The mentor pulls up a library database and they search for reference [1] — "Latency optimization in edge-computing architectures for IoT" by Martinez and Kapoor, supposedly in the IEEE Internet of Things Journal, volume 7, 2020. It doesn't exist. No paper by that title, by those authors, in that journal, that year. They check [2] and [3]. Same result: real-looking, real-formatted, completely fabricated. The journals are real; the papers are not. The "80% latency reduction" figure traces to nothing at all.

This is the AI fabrication problem (§11.6), and it's exactly as dangerous as it looks. Language models generate text that is statistically plausible, and a plausible citation — by construction — has real-sounding authors, a real journal, and correct formatting. The model isn't looking anything up; it's producing the shape of a citation. Had Marcus pasted that paragraph in, he would have committed citation fabrication under his own name — one of the gravest integrity violations there is — without any intent to deceive. He'd have published a specific statistic with no source and three references to papers that don't exist.

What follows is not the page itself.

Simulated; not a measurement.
{"formula": "SrCaCdBi2", "space_group": "Cmc2_1", "property": "Bader charges", "method": {"name": "r²SCAN+rVV10, with Bader's analysis of the density", "program": "our DFT code", "known_error": "In our tests on over 100 crystals, our DFT code's and VASP's mean charges of an element differed by 0.01 e in the median, and by about 0.3 e at most, in perchlorates, where our DFT code's match a calculation with all the electrons."}, "notes": ["Sites are numbered by element in the order of the structure's list, and are given only where an element's atoms differ by 0.05 e or more.", "A Bader charge is not an oxidation state: in a salt it's usually smaller, and in an alloy it also counts how the atoms share the space.", "Our own script averages the atoms' charges, and gives any maximum of the density on a bond between two like atoms of a non-metal or metalloid to those atoms.", "The values leave out spin–orbit coupling.", "The remaining notes are on the crystal's structure and ground state.", "Without spin–orbit coupling, the gap in r²SCAN+rVV10 of a compound of Pb, Bi or Po can be far wider than the real one, as it is in PbTe and Bi₂Te₃.", "With spin–orbit coupling a gap in r²SCAN+rVV10 is usually too narrow, so it needn't be nearer the real one than the gap without."], "structure": {"cell": {"a": 4.774, "b": 17.41, "c": 8.046}, "sites": [["Sr", "4a", 0, 0.0296, 0], ["Ca", "4a", 0, 0.2034, 0.353], ["Cd", "4a", 0, 0.4067, 0.1635], ["Bi", "4a", 0, 0.1819, 0.751], ["Bi", "4a", 0, 0.4262, 0.7863]], "relaxed_in": "r²SCAN+rVV10", "starting_structure": "a calculated one from the Open Quantum Materials Database"}, "values": {"mean_charges_e": {"Sr": 1.37, "Ca": 1.41, "Cd": 0.03, "Bi": -1.41}, "charges_of_unlike_sites_e": {"Bi1": -1.38, "Bi2": -1.44}, "mean_basin_volumes_Å3": {"Sr": 21.1, "Ca": 17.2, "Cd": 26.5, "Bi": 51.2}}, "ground_state": {"method": "r²SCAN+rVV10", "program": "our DFT code", "energy_above_hull_meV_per_atom": 24, "magnetic_order": "none"}, "run_times": {"this_property": ["Our DFT code, r²SCAN+rVV10 single point with Bader charges (10 atoms, 144 k-points): 67 s on 4 vCPUs (Intel Xeon)."]}}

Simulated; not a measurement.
{"formula": "BaCr2As2", "space_group": "I4/mmm", "property": "plasma frequency and Fermi velocity", "method": {"name": "r²SCAN", "program": "The DFT code and BoltzTraP2 26.3.1", "known_error": "In our tests on 28 metals, its plasma frequencies missed the measured ones by 13% in the median and were mostly too high, most of all in the magnets Fe and FeSn, at 1.7 and 2.6 times the measured."}, "notes": ["BoltzTraP2 interpolated the bands from 105 irreducible k-points. The sums over the Fermi surface are at 300 K, without spin–orbit coupling. The plasma frequency is Drude's, unscreened. All electrons are taken to have one mean free path λ, which isn't calculated. Correlations that make electrons heavier are left out.", "These are the figures of the magnetic order that is given, and can change much with that order.", "The remaining notes are on the crystal's structure and ground state.", "r²SCAN can give a metal moments that are too large, or that the real one lacks, and can choose the wrong order.", "r²SCAN's large moments on Cr made several metals' volumes over 5% too large in our tests."], "values": {"plasma_frequency_eV": 3.07, "rms_fermi_velocity_1e5_m_per_s": 3.81, "resistivity_times_mean_free_path_1e-16_ohm_m2": 20.5, "lowest_plasma_frequency_eV": 1.92, "highest_plasma_frequency_eV": 3.5, "resistivity_times_mean_free_path_along_best_axis_1e-16_ohm_m2": 15.4, "resistivity_times_mean_free_path_along_worst_axis_1e-16_ohm_m2": 61.7}, "structure": {"cell": {"a": 4.176, "c": 12.955}, "sites": [["Ba", "2a", 0, 0, 0], ["Cr", "4d", 0, 0.5, 0.25], ["As", "4e", 0, 0, 0.3596]], "relaxed_in": "r²SCAN", "starting_structure": "a calculated one from the Materials Project"}, "ground_state": {"method": "r²SCAN", "program": "dft", "energy_above_hull_meV_per_atom": 0, "magnetic_order": "antiferromagnetic"}, "notes_on_the_results": {"notes": ["The plasma frequency is 3.50 eV in the ab plane and 1.92 along c, with a root mean square of 3.07.", "The resistivity times λ is 15.4 × 10⁻¹⁶ Ω m² in the ab plane and 61.7 along c, with a harmonic mean of 20.5."]}, "run_times": {"this_property": ["r²SCAN single point with band energies, 3 runs (10 atoms, 392 k-points, spin-polarised): from 17 s (bands at 45 k-points) to 54 s (bands at 320 k-points) on 16 vCPUs, summing to 89 s.", "BoltzTraP2, band interpolation and Boltzmann transport, 2 runs (10 atoms, 12 bands): 3 s (105 irreducible k-points) and 4 s (45 irreducible k-points) on 4 vCPUs (Intel Xeon).", "Together these used 24 vCPU-minutes."]}}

The first reader to try to follow [1] would have found nothing, and Marcus's credibility, and the company's, would have taken the hit.

The fix

The fix is not "never use AI." Marcus's mentor was clear about that — the tool had genuinely helped him see a cleaner way to structure the argument. The fix is the verification rule (§11.6): every fact and every citation an AI produces must be independently verified before it enters a document you'll put your name on.

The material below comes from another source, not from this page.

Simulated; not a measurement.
{"formula": "Sr3(BO3)P", "space_group": "P6_3/mmc", "property": "refractive index and optical absorption", "method": {"name": "r²SCAN by independent particles, moved to HSE06's gap, without excitons, local fields, phonons or spin–orbit coupling", "program": "dft", "known_error": "In our tests on 54 crystals with direct gaps over 1.2 eV, it missed the refractive index measured below the gap by 3% on average, while Abbe numbers were about a quarter too high, and absorption near the edge was often only half the measured."}, "notes": ["Local fields, which are strong in a molecule or a molecular ion, would lower the index most along its bonds, and can halve the birefringence.", "The onsets share the error of HSE06's gap. In our tests on 150 semiconductors to which it gave 1 to 4 eV, HSE06 missed the measured gap by 0.3 eV on average, and was up to about 1 eV too narrow in ionic ones.", "The remaining notes are on the crystal's structure and ground state.", "The gap in r²SCAN is typically 20 to 30% too narrow, by our tests."], "values": {"refractive_index_at_long_wavelengths": 2.11, "electronic_permittivity": 4.43, "refractive_index_at_589_nm": 2.24, "refractive_index_at_589_nm_by_polarisation": {"across c": 2.28, "along c": 2.16}, "birefringence_at_long_wavelengths": 0.073, "birefringence_at_589_nm": 0.112, "abbe_number": 10, "onset_of_direct_absorption_at_1_per_μm_eV": 3.37, "onset_above_band_gap_eV": 0.45, "onset_of_direct_absorption_at_10_per_μm_eV": 3.48, "direct_absorption_at_589_nm_per_μm": 0, "efficiency_of_an_ideal_solar_cell_0.5_μm_thick_by_direct_absorption_percent": 1.8}, "structure": {"cell": {"a": 5.262, "c": 12.742}, "sites": [["Sr", "2b", 0, 0, 0.25], ["Sr", "4f", "1/3", "2/3", 0.6009], ["B", "2c", "1/3", "2/3", 0.25], ["P", "2a", 0, 0, 0], ["O", "6h", 0.4845, 0.969, 0.25]], "relaxed_in": "r²SCAN", "starting_structure": "a measured one from the Crystallography Open Database"}, "ground_state": {"method": "r²SCAN", "program": "dft", "energy_above_hull_meV_per_atom": 0, "magnetic_order": "none"}, "notes_on_the_results": {"notes": ["Every transition is moved up by 0.47 eV, which makes the least direct gap 3.16 eV, as in HSE06. The band gap in HSE06 is 2.91 eV, and without phonons nothing is absorbed between the two.", "The transition across r²SCAN's least direct gap, at M, is weak: its Kane energy 2|p|²/m is 0.02 eV, as a mean over polarisations (0.00 across c and 0.05 along c). The first transition at that point whose mean Kane energy is 1 eV or more lies 0.59 eV higher.", "The polarisations' onsets lie close together: their spread, from where one reaches 1 per μm to where all do, is 0.05 eV.", "Up to 10 eV, the mean ε₂, smoothed, has 6 peaks, of which the lowest in energy and the most prominent are 5.5 at 3.8 eV, 5.8 at 4.3 eV, 5.7 at 4.9 eV and 4.1 at 7.3 eV.", "Sunlight (AM1.5G) offers 2.4 mA/cm² above the band gap of 2.91 eV, of which a film 500 nm thick on a mirror, with no reflection at its front, absorbs 0.7. With only the radiative loss of a perfect absorber with that gap, a film's efficiency would be 1.8%."]}, "run_times": {"this_property": ["HSE06 single point with band energies (16 atoms, 50 k-points, bands at 2 k-points): 54 s on 16 vCPUs (AMD EPYC).", "r²SCAN single point with independent-particle optics, 2 runs (16 atoms, 81 k-points): 16 s (1 k-point for the optics, 59 empty bands) and 4.0 min (90 empty bands) on 4 vCPUs.", "Together these used 31 vCPU-minutes."]}}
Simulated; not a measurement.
{"formula": "Hf2InC", "space_group": "P6_3/mmc", "property": "pair of antisites", "of": {"defect": "Hf and In on each other's sites", "charge": 0}, "method": {"name": "r²SCAN supercell, relaxed in a fixed cell", "program": "dft", "known_error": "It wasn't checked against measurement; in our tests larger cells changed it by up to 0.52 eV, and may change it by more where the two atoms aren't neighbours or leave their sites."}, "notes": ["Two nearby atoms of unlike elements, from among Hf and In, were exchanged in a supercell of 72 atoms that repeats every 9.9 Å, and all atoms were relaxed in the fixed cell.", "The values leave out spin–orbit coupling."], "structure": {"cell": {"a": 3.314, "c": 14.784}, "sites": [["Hf", "4f", "1/3", "2/3", 0.5824], ["In", "2c", "1/3", "2/3", 0.25], ["C", "2a", 0, 0, 0]], "relaxed_in": "r²SCAN", "starting_structure": "a calculated one from the Materials Project"}, "values": {"energy_to_exchange_two_nearby_atoms_eV": 5.21}, "ground_state": {"method": "r²SCAN", "program": "dft", "energy_above_hull_meV_per_atom": 0, "magnetic_order": "none"}, "notes_on_the_results": {"notes": ["The pair is Hf–In (3.13 Å), whose exchange takes 5.21 eV.", "The mean distance to the atoms that were nearest to each site goes from 2.27 to 2.46 Å with In on Hf's site (3 C) and from 3.22 to 3.19 Å with Hf on In's site (7 In and 5 Hf, which end at 2.99 to 3.35 Å).", "The final run's finer k-points raised the swap's energy by 0.09 eV, which is included. A learned potential (PET-OMat) gave DFT its first guess, and found no other low minimum by pushing the atoms around this pair, leaving aside any in which it goes back."]}, "run_times": {"this_property": ["The learned potential PET-OMat, relaxations of a supercell with an antisite pair (72 atoms, 1 defect position): 24 s on 16 vCPUs (AMD EPYC).", "r²SCAN relaxation in a fixed cell, 2 runs (72 atoms, 18 k-points): 2.4 min (4 steps) and 3.8 min (6 steps) on 16 vCPUs (Intel Xeon).", "r²SCAN single point, 2 runs (8 atoms): 5 s (162 k-points) and 22 s (1,296 k-points) on 4 vCPUs (AMD EPYC).", "r²SCAN single point (72 atoms, 144 k-points): 5.4 min on 16 vCPUs (AMD EPYC).", "Together these used 3.2 vCPU-hours.", "Its runs, timed or not, include those on the perfect crystal."]}}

So Marcus did the real work the tool had skipped:

He verified the citations — and discarded them. All three were fabricated, so all three were deleted. Fabricated references aren't "close enough to fix"; they're nothing.
He found real sources. He searched the actual literature for evidence that edge computing reduces latency, read what he found, and located two genuine, citable sources that supported the claim — at the magnitude the real papers reported, not the AI's invented "80%."
He corrected the claim to match the real evidence. The honest number was more modest and more conditional than the AI's confident "up to 80%," so he wrote what the sources actually supported, with the conditions.
He kept the AI's structural help, in his own words. The clearer paragraph shape the tool suggested was fine to use; he rewrote the prose himself, around real sources.
He disclosed. Because his company's policy required it, he added a one-line note that AI assistance was used for drafting and structure, with all facts and sources independently verified.

❌ Before (AI-generated, unverified): "Studies have demonstrated latency reductions of up to 80% in real-time analytics workloads [1]…" — citing three fabricated papers and a sourceless statistic.

✅ After (verified, honest): "Edge processing can cut round-trip latency by moving computation closer to the data source; measured reductions vary widely by workload and network conditions, with [real source A] reporting [actual figure] for [actual scenario] and [real source B] [actual figure] (real citations, verified)."

Why it works: Every claim now traces to a source Marcus actually read, the magnitude matches the real evidence instead of an invented number, and the fabricated references are gone. The AI's contribution was reduced to what it's actually good at — suggesting a structure — while the facts, sources, and accountability are Marcus's, which is exactly where they belong.

The takeaways

AI fabricates citations that look perfectly real. Plausible authors, real journals, correct formatting — none of it is evidence the paper exists. Format is cosmetic; existence is what matters.
Verify every AI-suggested source before it enters your document. Find the actual paper, confirm it says what you're citing it for. If you can't find it, it probably isn't real.
The fluency is the trap. AI prose sounds authoritative, and a sourceless "80%" sounds like a finding. Confident phrasing is not verification.
Use AI for what it's good at, own what it can't do. Structure and rephrasing: fine, verify and rewrite. Facts, sources, and accountability: yours, non-delegably. If you can't evaluate the output, you can't put your name on it.

One sentence to remember: A citation you didn't verify is a citation you didn't make — and if the AI invented it, it's a fabrication with your name on it.